The Truth About PRIDE!, by Jemon Golfin

I’m not quite sure how folks decided Bitsy should become an IF platform – from its Gameboy aesthetic, I’d imagine it’s mostly used for throwback action games? – but I’m glad that they did. Sure, its affordances seem to encourage the use of graphics and keyboard-based (but non-parser) interfaces, which I suppose aren’t the best fit for IF, but the plucky, lo-fi vibe is dead on, and every piece of Bitsy IF I’ve played has stood out from the crowd. The Truth About PRIDE! is no exception, with gameplay based on navigating a black-and-white sprite through a series of top-down labyrinths. That could describe any number of puzzle games, but here, text is clearly the central element, so yeah, it’s unique but fits comfortably into the IF tradition.

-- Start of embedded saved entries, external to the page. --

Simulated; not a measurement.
{"formula": "SrCaAu2In4", "space_group": "Amm2", "property": "Bader charges", "method": {"name": "r²SCAN, with Bader's analysis of the density", "program": "our DFT code", "known_error": "In our tests on over 100 crystals, our DFT code's and VASP's mean charges of an element differed by 0.01 e in the median, and by about 0.3 e at most, in perchlorates, where our DFT code's match a calculation with all the electrons."}, "notes": ["Sites are numbered by element in the order of the structure's list, and are given only where an element's atoms differ by 0.05 e or more.", "A Bader charge is not an oxidation state: in a salt it's usually smaller, and in an alloy it also counts how the atoms share the space.", "Our own script averages the atoms' charges, and gives any maximum of the density on a bond between two like atoms of a non-metal or metalloid to those atoms.", "Electrons between the atoms, as in an electride, count as an atom's unless the density has a maximum there.", "The values leave out spin–orbit coupling."], "values": {"mean_charges_e": {"Sr": 1.36, "Ca": 1.4, "Au": -1.33, "In": -0.02}, "charges_of_unlike_sites_e": {"Au1": -1.3, "Au2": -1.37}, "mean_basin_volumes_Å3": {"Sr": 19.2, "Ca": 15.2, "Au": 28.9, "In": 26.0}}, "structure": {"cell": {"a": 7.638, "b": 4.653, "c": 11.053}, "sites": [["Sr", "2a", 0, 0, 0], ["Ca", "2b", 0.5, 0, 0.1494], ["Au", "2a", 0, 0, 0.2862], ["Au", "2b", 0.5, 0, 0.864], ["In", "4c", 0.2009, 0, 0.7103], ["In", "4c", 0.305, 0, 0.4362]], "relaxed_in": "r²SCAN", "starting_structure": "a calculated one from the Open Quantum Materials Database"}, "ground_state": {"method": "r²SCAN", "program": "our DFT code", "energy_above_hull_meV_per_atom": 7, "magnetic_order": "none"}, "run_times": {"this_property": ["Our DFT code, r²SCAN single point with Bader charges (8 atoms, 540 k-points): 42 s on 4 vCPUs (AMD EPYC)."]}}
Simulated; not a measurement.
{"formula": "YZrAl2", "space_group": "Pmmm", "property": "electric field gradients and quadrupole couplings", "method": {"name": "r²SCAN", "program": "dft", "known_error": "In our tests on 74 crystals, none a known magnet or with a U, 83 quadrupole couplings lay typically 10% from the measured ones, but small ones can be far off, and in four salts with nearly degenerate d orbitals Fe's Mössbauer splittings were mostly 1.6 to 3 times too large."}, "notes": ["The gradients are for atoms at rest. Vzz is the tensor's principal value of largest size. A coupling is the size of eQVzz/h, for the isotope's tabulated quadrupole moment Q (Stone, IAEA, INDC(NDS)-0833, 2021).", "The gradients are those of the magnetic state, whose order, uneven filling of the orbitals or slight distortion can give a site a gradient or an asymmetry that the structure's symmetry forbids. Where it makes a site's atoms differ, the largest is given. An NQR line leaves out the hyperfine field of that order, which would split it."], "caution": "Some of these results are doubtful; see the notes after them.", "values": {"sites": {"Y": {"Vzz_1e21_V_per_m2": 6.95, "asymmetry": 0.71}, "Zr": {"Vzz_1e21_V_per_m2": -5.54, "asymmetry": 0.0, "isotope": "91Zr", "quadrupole_coupling_size_MHz": 23.6, "highest_NQR_line_MHz": 7.08}, "Al": {"Vzz_1e21_V_per_m2": -2.29, "asymmetry": 0.14, "Vzz_axis": "along b", "isotope": "27Al", "quadrupole_coupling_size_MHz": 8.12, "highest_NQR_line_MHz": 2.43}}}, "structure": {"cell": {"a": 3.157, "b": 4.129, "c": 6.515}, "sites": [["Y", "1a", 0, 0, 0], ["Zr", "1c", 0, 0, 0.5], ["Al", "2t", 0.5, 0.5, 0.2803]], "relaxed_in": "r²SCAN", "starting_structure": "a calculated one from the Alexandria database"}, "ground_state": {"method": "r²SCAN", "program": "dft", "energy_above_hull_meV_per_atom": 93, "magnetic_order": "antiferromagnetic", "kind_of_order_is_decided_in_this_method": false}, "notes_on_the_results": {"notes": ["By Löwdin's projections, Al's p orbital along the axis of Vzz holds 0.89 electrons, and the two across it 0.73 each on average. These counts move charge from anions to cations, so they compare only between sites with like neighbours, and to about 0.03 electron. In our tests an imbalance of under 0.2 electron followed the gradient poorly.", "At Y and Zr, a coarser mesh of k-points may change the gradient by up to a quarter, or by 0.04 × 10²¹ V/m² where it is small.", "The remaining notes are on the crystal's structure and ground state.", "The magnetic order is undecided, since the lowest states are too close to rank with confidence. DFT often gives a metal weak moments that the real one lacks, so this one's may not be real."]}, "run_times": {"this_property": ["r²SCAN single point with electric field gradients, 2 runs (8 atoms, spin-polarised): 26 s (1,152 k-points) and 42 s (2,268 k-points) on 16 vCPUs (AMD EPYC).", "r²SCAN single point (8 atoms, 1,260 k-points, spin-polarised): 26 s on 16 vCPUs (AMD EPYC).", "Together these used 25 vCPU-minutes."]}}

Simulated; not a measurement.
{"formula": "Ni3Ga2S2", "space_group": "R-3m", "property": "electric field gradients and quadrupole couplings", "method": {"name": "r²SCAN", "program": "our DFT code", "known_error": "In our tests on 74 crystals, none a known magnet or with a U, 83 quadrupole couplings lay typically 10% from the measured ones, but small ones can be far off, and in four salts with nearly degenerate d orbitals Fe's Mössbauer splittings were mostly 1.6 to 3 times too large."}, "notes": ["The gradients are for atoms at rest. Vzz is the tensor's principal value of largest size. A coupling is the size of eQVzz/h, for the isotope's tabulated quadrupole moment Q (Stone, IAEA, INDC(NDS)-0833, 2021). A site's number counts its element's sites in the structure's order.", "The gradient at Ni is less sure than the known error says. In our repeats of gradients over 0.3 × 10²¹ V/m² that passed our other checks, our DFT code's and VASP's sizes differed by over a quarter at 17 of 48 sites of Ni and 12 of 44 of Ir, against 4% of all others.", "The gradients are those of the magnetic state, whose order, uneven filling of the orbitals or slight distortion can give a site a gradient or an asymmetry that the structure's symmetry forbids. Where it makes a site's atoms differ, the largest is given. An NQR line leaves out the hyperfine field of that order, which would split it."], "caution": "Some of these results are doubtful; see the notes after them.", "values": {"sites": {"Ni": {"Vzz_1e21_V_per_m2": 2.87, "asymmetry": 0.08, "isotope": "61Ni", "quadrupole_coupling_size_MHz": 11.2, "highest_NQR_line_MHz": 5.62}, "Ga1": {"Vzz_1e21_V_per_m2": -14.0, "asymmetry": 0.0, "Vzz_axis": "along c", "isotope": "69Ga", "quadrupole_coupling_size_MHz": 58.0, "highest_NQR_line_MHz": 29.0}, "Ga2": {"Vzz_1e21_V_per_m2": 12.7, "asymmetry": 0.0, "Vzz_axis": "along c (towards a neighbouring S)", "isotope": "69Ga", "quadrupole_coupling_size_MHz": 52.6, "highest_NQR_line_MHz": 26.3}, "S": {"Vzz_1e21_V_per_m2": -2.24, "asymmetry": 0.0, "isotope": "33S", "quadrupole_coupling_size_MHz": 3.75, "highest_NQR_line_MHz": 1.88}}}, "structure": {"cell": {"a": 5.171, "c": 12.829}, "sites": [["Ni", "9d", 0.5, 0, 0.5], ["Ga", "3a", 0, 0, 0], ["Ga", "3b", 0, 0, 0.5], ["S", "6c", 0, 0, 0.2858]], "relaxed_in": "r²SCAN", "starting_structure": "a calculated one from the Alexandria database"}, "ground_state": {"method": "r²SCAN", "program": "our DFT code", "energy_above_hull_meV_per_atom": 106, "magnetic_order": "ferromagnetic", "kind_of_order_is_decided_in_this_method": false}, "notes_on_the_results": {"notes": ["By Löwdin's projections, Ga1's p orbital along the axis of Vzz holds 0.91 electrons, and the two across it 0.54 each on average; Ga2's p orbital along the axis of Vzz holds 0.47 electrons, and the two across it 0.78 each on average. These counts move charge from anions to cations, so they compare only between sites with like neighbours, and to about 0.03 electron. In our tests such counts followed large changes of a gradient, but not always those of about 10%.", "At Ni and S, a coarser mesh of k-points may change the gradient by up to a quarter, or by 0.04 × 10²¹ V/m² where it is small.", "The remaining notes are on the crystal's structure and ground state.", "The magnetic order is undecided, since the lowest states are too close to rank with confidence. DFT often gives a metal weak moments that the real one lacks, so this one's may not be real."]}, "run_times": {"this_property": ["Our DFT code, r²SCAN single point with electric field gradients, 2 runs (7 atoms, spin-polarised): 32 s (12×12×12 k-mesh) and 58 s (16×16×16 k-mesh) on 16 vCPUs (AMD EPYC).", "Our DFT code, r²SCAN single point (7 atoms, 1,024 k-points, spin-polarised): 99 s on 4 vCPUs (AMD EPYC).", "Together these used 31 vCPU-minutes."]}}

The experience on offer here is simple, as befits the presentation: you’re given a choice of six mini-mazes, each corresponding to a character in “PRIDE!” When you bump into certain icons within each of these smaller areas, you get a few sentences that aim the concept of pride, which is interpreted as a flexible acronym – the author’s chosen a few resonant words that start with each letter, like posture and professionalism, and relates them to the central concept of having confidence in and valuing yourself. You have the option of bringing the experience to a close after finishing each maze, or restarting again, and if you complete all six, you’ll pick up clues to a puzzle that unlocks a final area and a couple more small challenges.

I’ve already used the words “small” and “simple” a fair number of times in this small, simple review, but I don’t think those are critiques; the author’s kept their ambitions aligned with their design, and I spend a satisfying fifteen minutes working through it. I will say that the game’s exhortations to positivity struck me as pleasant, but not especially impactful – they’re pitched at a high level of generality so I assume just about everybody can nod along, but that means they lack the specificity that can make a moral or philosophical point linger. At the same time, I suspect part of the reason these affirmations didn’t register that strongly for me is that I’m a straight white middle-aged guy: pretty much all of Western civilization is designed to tell me that I’m important and my life and thoughts are valuable 24/7. There’s a reason why capital-p Pride was started by non-straight people, after all, and while it’s nice that the author made a game that speaks equally to more or less everyone, I think grounding it in a more particular set of experiences or perspectives could have given it more resonance.